Maybe you’ve heard this one before: California American Water, the utility serving some 100,000 customers on the Monterey Peninsula, is trying to build a desalination plant in Marina to transform brackish water into drinking water. In the decades that this concept has been taking shape, a variety of groups have organized to oppose it, arguing it’s too costly and serves Cal Am investors more than customers turning on the tap.
Sara Rubin here to say (spoiler alert!) I’ve heard this one before, because variations of this confrontation have played out again and again, in local government chambers, in state government offices, in courtrooms and beyond. Tomorrow, June 23, the next chapter will play out at noon in San Francisco where the State Lands Commission is scheduled to take up a proposal for a lease by Cal Am for a portion of the four subsurface slant wells (plus a test well) that would pipe water into the desal facility.
This is a very specific request for a very specific piece of earth under the jurisdiction of the State Lands Commission, responsible for managing some 4 million acres of California that is submerged underwater.
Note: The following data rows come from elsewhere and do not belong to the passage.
Task: estimate the rev-vdW-DF2 result for rhombohedral GeO3Ti (space group R-3).
Answer: enthalpy of formation -2.5 eV atom⁻¹

Task: estimate the PBE+D3(BJ) result for hexagonal Al2B3GaN3P3 (space group P-62m).
Answer: enthalpy of formation -0.3 eV atom⁻¹

Experimentally, O3SrZr (Pnma) has a formation enthalpy of -1767.3 kJ/mol, or -3.6634 eV/atom (298 K).
Task: estimate the GGA-PBE result for tetragonal O3SrZr (space group I4/mcm).
Answer: enthalpy of formation -3.3 eV atom⁻¹

Task: estimate the GGA-PBEsol result for a 2D sheet of Nb2PdS3Se3.
Answer: enthalpy of formation -0.8 eV atom⁻¹

Q: What does GGA-PBE give for rhombohedral InPbTe2 (space group R-3m)?
A: The enthalpy of formation is -0.3 eV atom⁻¹.

Task: estimate the GGA-PBEsol result for monoclinic PPdTe (space group Cm) (remark: doubtful: it includes the strain energy of another functional's geometry).
Answer: enthalpy of formation -0.1 eV atom⁻¹

Q: What does GGA-PBE give for trigonal As5Ga4In2Sb (space group P3m1) (remark: doubtful: it includes the strain energy of another functional's geometry)?
A: The enthalpy of formation is -0.2 eV atom⁻¹.

Task: estimate the PET-OMat-S (machine-learned potential) result for tetragonal C3HfNbTa (space group I4mm).
Answer: enthalpy of formation -0.7 eV atom⁻¹

Q: What does PBE+D3(BJ) give for a 2D sheet of trigonal HfSSe (space group P-3m1) (1 ML)?
A: The enthalpy of formation is -1.4 eV atom⁻¹.

Q: What does RPBE give for Ru3Sb (space group Pm-3m) (remark: doubtful: it includes the strain energy of another functional's geometry)?
A: The enthalpy of formation is 0.4 eV atom⁻¹.

Task: estimate the PET-MAD-S 1.6+D3(BJ) (machine-learned potential) result for monoclinic MoS6W2 (space group Cm).
Answer: enthalpy of formation -1.0 eV atom⁻¹

Task: estimate the MACE-MPA-0 (machine-learned potential) result for orthorhombic C5Ge3Si6Sn2 (space group Imm2).
Answer: enthalpy of formation 0.4 eV atom⁻¹

Task: estimate the r²SCAN result for hexagonal Re2Zr (space group P63/mmc).
Answer: enthalpy of formation -0.4 eV atom⁻¹

Q: What does PBE+D3 give for monoclinic ordered BiSbSe1.5Te1.5 (space group C2/m)?
A: The enthalpy of formation is -0.3 eV atom⁻¹.

Q: What does GGA-PBE give for trigonal AlBiV (space group P3112)?
A: The enthalpy of formation is 0.2 eV atom⁻¹.

Task: estimate the GGA-PBEsol result for hexagonal BrCa2Sb (space group P-6m2).
Answer: enthalpy of formation -1.3 eV atom⁻¹

In the lab, GaAs (F-43m) shows a formation enthalpy of -71 kJ/mol (298 K).
Q: What does GGA-PBEsol give for wurtzite GaAs (space group P63mc)?
A: The enthalpy of formation is -0.3 eV atom⁻¹.

Task: estimate the GGA-PBE result for orthorhombic NbSi4Ti (space group F222).
Answer: enthalpy of formation -0.5 eV atom⁻¹

Q: What does revPBE give for monoclinic ordered Si0.25Ge0.75O2 (space group C2) (remark: doubtful: it includes the strain energy of another functional's geometry)?
A: The enthalpy of formation is -1.5 eV atom⁻¹.

In the lab, AgSc (Pm-3m) shows a formation enthalpy of -52.5 kJ/mol.
Task: estimate the MACE-MPA-0 (machine-learned potential) result for B2 AgSc.
Answer: enthalpy of formation -0.3 eV atom⁻¹

Experimentally, BaSi2 (Pnma) has a formation enthalpy of -140 kJ/mol (powder, Knudsen effusion vapour pressures).
Q: What does PET-MAD-S 1.6 (machine-learned potential) give for tetragonal BaSi2 (space group I41/amd)?
A: The enthalpy of formation is -0.4 eV atom⁻¹.

Task: estimate the SevenNet-l3i5 (machine-learned potential) result for orthorhombic ordered Zr0.5Ti0.5Si2 (space group F222).
Answer: enthalpy of formation -0.6 eV atom⁻¹

Task: estimate the GGA-PBE result for cubic MnPtSb (space group F-43m).
Answer: enthalpy of formation -0.4 eV atom⁻¹

Q: What does SevenNet-0 (machine-learned potential) give for monoclinic ordered Sc0.25In0.25Al0.25Ga0.25N (space group P2/m)?
A: The enthalpy of formation is -0.7 eV atom⁻¹.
bare (110)-oriented molybdenum surface, Cl atom (in Cl3Mo; bonded to Mo, and to 3 Mo of the surface) of the adsorbed product of the step MoCl4* → MoCl3* + Cl* (earlier: MoCl5 dissociates at its bond to Cl), adsorbed at a surface density of 0.89 × 10¹⁴ per cm² / r2SCAN on r2SCAN+rVV10 geometries (remark: the product may have lower forms) / net Bader charge of the chlorine atom in the ground state: -0.65 e / Q_Bader of Cl (final state, incl. core-hole charge): -0.12 e / Bader electron gain ΔN of the adsorbate in response to core ionization (overestimates the transferred charge): 0.65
First-principles data

| Crystal | Space group | Case | experimental value | Method | Result |
|---|---|---|---|---|---|
| MnGeAs<sub>2</sub> | I-42d, No. 122 | on the r2SCAN structure | - | G₀W₀@HSE06 | calculated band gap 1.80 eV |
| HfAu<sub>2</sub> | I4/mmm, No. 139 | - | - | HSE06 hybrid DFT | volume 18.4 Å³ per atom |
| spinel MnFe<sub>2</sub>O<sub>4</sub> | Fd-3m, No. 227 | - | formation enthalpy = -1226 kJ/mol (cubic, 298 K) | vdW-DF-cx | formation energy -1.42 eV per atom |
| Tl<sub>4</sub>CdI<sub>6</sub> | P4/mnc, No. 128 | on the r2SCAN+rVV10 structure | band gap = 2.8 eV | TASK | calculated band gap 3.38 eV |
| B3 MgS | - | on the r2SCAN structure | - | HISS | calculated least direct gap 5.09 eV |
| Rb<sub>3</sub>Ta<sub>2</sub>AsS<sub>11</sub> | Cc, No. 9 | on the r2SCAN+rVV10 structure | optical gap = 2.21 eV (powder, electronic absorption spectroscopy) | an optimally tuned hybrid with spin-orbit coupling | calculated least direct gap 3.37 eV |
| CsCl-type TmZn | - | - | - | MS2 | formation energy -0.34 eV per atom |
| chalcopyrite CdGeP<sub>2</sub> | - | - | band gap = 1.8 eV (0 K) | r²SCAN+D3 | calculated least direct gap 1.35 eV |
| Ag<sub>2</sub>Nb(S<sub>2</sub>)(P<sub>2</sub>S<sub>6</sub>) | Pnma, No. 62 | - | - | PBE+D3 | formation energy -0.40 eV per atom |
| barite-type SrSO<sub>4</sub> | - | - | - | PBE+D3 | electronic permittivity 2.81 |
| CaF2-type CoSi<sub>2</sub> | - | - | formation enthalpy = -24.6 kcal/mol (298 K) | RPBE | formation energy -0.42 eV per atom |
| A15 Cr<sub>3</sub>Ga | - | - | a = 4.645 Å (Cr3Si type) | r2SCAN meta-GGA | lattice constant a 4.859 Å |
First-principles data

Crystal & Functional & Remark & Result \\
\hline
Sc5Si3 on Si(001), with segregated Sb & DFT-r2SCAN & - & interface energy 0.82 J/m² \\
Im-3m Ta(111) on Fm-3m HfO2(111) & r²SCAN+rVV10 with HSE06 band edges & this method failed a lab check: a barrier's change between two metals on one substrate & electron barrier 1.78 eV; hole barrier 3.65 eV \\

Crystal, Symmetry, Case, lab value, Theory, Conduction band minimum below the vacuum level [eV]
Ga2NP, P3m1, "(11-20) surface, 7.0 Å film", -, PBEsol+D3(BJ), 4.23
HfTiO4, P-421m, "(100) surface, 9.4 Å film", -, AM05, 4.38
Pb2O3, P21/c, "(010) surface, 11.5 Å film", -, PBE, 4.15
brookite TiO2, Pbca, "(010) surface, 4.6 Å film", "TiO2 (rutile, P42/mnm): electron affinity 4 eV (single crystal, vacuum-reduced n-type, derived using Au work function 4.9 eV, Au Schottky barrier height)", PBEsol, 4.68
First-principles data

When Nb2V3Mo2 (R-3m) is calculated with PBEsol, the elastic modulus C33 is 285.4 GPa, the elastic modulus C44 is 62.64 GPa, the Poisson's ratio νH in the Hill approximation is 0.388, the longitudinal sound velocity vl (polycrystalline) is 5.784 km s⁻¹, the aggregate shear-wave velocity VS is 2.479 km s⁻¹ and the θD from elastic constants is 338.9 K.
We ran PBEsol on Ti4PdCu (P4/mmm, No. 123) (constrained to the Zr4PdCu lattice) and found that its elastic modulus C33 is 56.14 GPa, its elastic modulus C44 is 43.63 GPa, its Poisson's ratio νH in the Hill approximation is 0.204, its longitudinal sound velocity vl (polycrystalline) is 4.061 km s⁻¹, its aggregate shear-wave velocity VS is 2.476 km s⁻¹ and its θD from elastic constants is 304.9 K.
When Nb2V3Mo (R-3m, No. 166) is calculated with PBEsol, the elastic modulus C33 is 312.3 GPa, the elastic modulus C44 is 66.17 GPa, the Poisson's ratio νH in the Hill approximation is 0.361, the longitudinal sound velocity vl (polycrystalline) is 6.131 km s⁻¹, the aggregate shear-wave velocity VS is 2.861 km s⁻¹ and the θD from elastic constants is 386.8 K.
We ran PBEsol on Ti2Cu2Co2ZnAl (P-4m2) (on the lattice of Ti2Ir2Co2ZnAl) and found that its elastic modulus C33 is 175.9 GPa, its elastic modulus C44 is 82.25 GPa, its Poisson's ratio νH in the Hill approximation is 0.331, its longitudinal sound velocity vl (polycrystalline) is 5.532 km s⁻¹, its aggregate shear-wave velocity VS is 2.781 km s⁻¹ and its θD from elastic constants is 394.5 K.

Computed values

* MoNi4Pd4 (space group I4/mmm): PBE crystal density 10.42 g/cm3, atomization energy per atom 4.46 eV per atom, N(E$_F$) 1.14 per eV per atom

In this case, Cal Am is asking to lease the portion of the wells that would poke out beyond the beachfront—about 130 to 200 feet in length—and would be 196 feet under the sea floor. Cal Am would pay $2,282 per year for the lease term, proposed from June 23, 2026 through Jan. 1, 2050.
The staff of the State Lands Commission recommends commissioners approve the lease in a 132-page report. Far more of the report is devoted to what this decision is not about than what it is about.
It is not a ruling on water rights, which is the subject of ongoing litigation filed by the City of Marina. It is not a determination on fairness, noting that the City of Marina would host the plant and wellheads, but is outside of Cal Am’s service area. It is not a decision about the cost of water. It is not a determination on whether the desalination plant is even needed at all.
But opponents of the desal project in Marina at least want members of the State Lands Commission to hear those concerns, and they plan to speak out during the hearing. Marina Mayor Bruce Delgado, City Councilmember Kathy Biala and City Manager Layne Long (joined by their attorney) plan to be at the hearing in San Francisco in person.
Others will join by Zoom from Marina City Hall, including Councilmember Liesbeth Visscher, who has long been active in the group Citizens for Just Water. More than the specifics of the lease proposal—no ground in the State Lands Commission jurisdiction will be disturbed and it will be nearly 200 feet under the ocean floor—Visscher says it’s another chance for the public to weigh in and pursue a relentless mission to scuttle the desal project. “This is a chance for us to get this all stopped,” she says.
Tomorrow’s hearing may well be a replay of arguments we’ve heard before, but given the narrow scope of the State Lands Commission, I think the part where Cal Am gets the green light to continue is likely to replay as well.